We are upgrading shares of eBay to overweight from underweight based on our quarterly eCommerce survey which suggests recent changes made to the eBay marketplace could have a longer term impact on stabilizing the business.

Web traffic data suggests slight upside to the September quarter.

We believe customer satisfaction is a leading indicator of future sales because it leads to repeat sales, lower marketing spend, and better margins."
Oh yes, these are the real drivers of value for eBay. Not the pile of cash, not the sale of Skype, not the monster cash flow. It's all about customer satisfaction?!? Come on.

eBay is an exchange. It prints money and customer satisfaction is a tangential driver of value at best. But Mr. Munster took his "quarterly eCommerce survey" and he wants everyone to know how important it is!

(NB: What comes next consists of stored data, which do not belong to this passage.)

{"formula": "Mg₂ScWO₆", "sg": "P1", "xc": "r2SCAN+U", "calculated smallest valence-to-conduction band separation at the same k-point [eV]": 1.81, "calculated E_g (with SOC) [eV]": 1.67}
{"formula": "C7H10ClN", "sg": "Pca21", "xc": "r2SCAN+rVV10", "calculated smallest valence-to-conduction band separation at the same k-point [eV]": 4.53}
{"formula": "KCa4(BO3)3", "sg": "Ama2", "xc": "hybrid DFT (HSE06)", "calculated smallest valence-to-conduction band separation at the same k-point [eV]": 6.51, "calculated E_g (with SOC) [eV]": 6.49}
{"formula": "Lu₃U₂O₁₀", "sg": "C2/m", "xc": "hybrid DFT (HSE06)", "calculated smallest valence-to-conduction band separation at the same k-point [eV]": 1.76}
{"formula": "AgSiF₆", "sg": "P1̄", "xc": "hybrid DFT (HSE06)", "calculated smallest valence-to-conduction band separation at the same k-point [eV]": 2.99}
{"formula": "Ca₂CeThN₄", "sg": "P2/m", "xc": "hybrid DFT (HSE06)", "calculated smallest valence-to-conduction band separation at the same k-point [eV]": 2.20, "calculated E_g (with SOC) [eV]": 1.95, "calculated direct band gap with SOC [eV]": 1.95}
{"formula": "TlBi(CO3)2", "sg": "C2/c", "xc": "DFT (r2SCAN)", "calculated smallest valence-to-conduction band separation at the same k-point [eV]": 4.26, "calculated E_g (with SOC) [eV]": 3.43}
{"formula": "SrU₂S₆", "sg": "P3̄1m", "xc": "hybrid DFT (HSE06)", "calculated smallest valence-to-conduction band separation at the same k-point [eV]": 2.44}
{"formula": "LuTaO₄ (lutetium tantalate)", "sg": "I4₁/a", "xc": "hybrid DFT (HSE06)", "calculated smallest valence-to-conduction band separation at the same k-point [eV]": 6.16, "calculated E_g (with SOC) [eV]": 6.03, "calculated direct band gap with SOC [eV]": 6.14}
{"formula": "CaHf(PO₄)₂", "sg": "P3̄m1", "xc": "DFT (r2SCAN)", "calculated smallest valence-to-conduction band separation at the same k-point [eV]": 4.71, "calculated E_g (with SOC) [eV]": 4.61}
{"formula": "La₃EuHf₄O₁₄", "sg": "R3̄m", "xc": "hybrid DFT (HSE06)", "calculated smallest valence-to-conduction band separation at the same k-point [eV]": 2.95}
{"formula": "β-NaLiSO4", "sg": "P31c", "xc": "DFT (r2SCAN)", "calculated smallest valence-to-conduction band separation at the same k-point [eV]": 6.51}
{"formula": "Fe₅(PO₄)₄", "sg": "P1̄", "xc": "r2SCAN+U", "calculated smallest valence-to-conduction band separation at the same k-point [eV]": 1.12}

This brilliant line of thinking is what led to Munster's "underweight" rating at a time when eBay was screaming higher. The only thing Munster should say about eBay is "I'm sorry, I was wrong." But like so many other eBay "analysts", Munster says it is time to BUY. Or should I say "overweight"? Honestly, what does that mean?

Munster really has his finger on the pulse of eBay. This time you should listen to him. I'll bet he's been "overweight" Amazon this entire time. Do these guys even read financial statements anymore? Or is it all about surveys? Must have missed that day of school.

The best part of the report: Munster raised his EBAY price target to $30 from $19. Can you say "contrary indicator"?

Mr. Munster's report is a smokescreen of words to distract investors from his huge mistake. I still own some shares, but given his conversion/endorsement, it's probably time to sell.


  1. Ah yes, the ways of Wrong Street are epitomized in your call-out of Monsieur Munster. With a whopping, dare I say very complicated, 18 companies to analyze, you can see why Munster and his colleagues are perpetually late delivering their "analysis." Man, that golf game must have been hard on the fingers.

    Seriously, 18 companies - here they are:

    These guys' pay should be correlated to their calls, and if they're wrong, they should have to pay their clients.

  2. Any client who listens to this garbage deserves to pay. And any analyst who can earn big bucks selling snake oil should do it. I'm not in the retribution business. It's a free market and buyers should beware.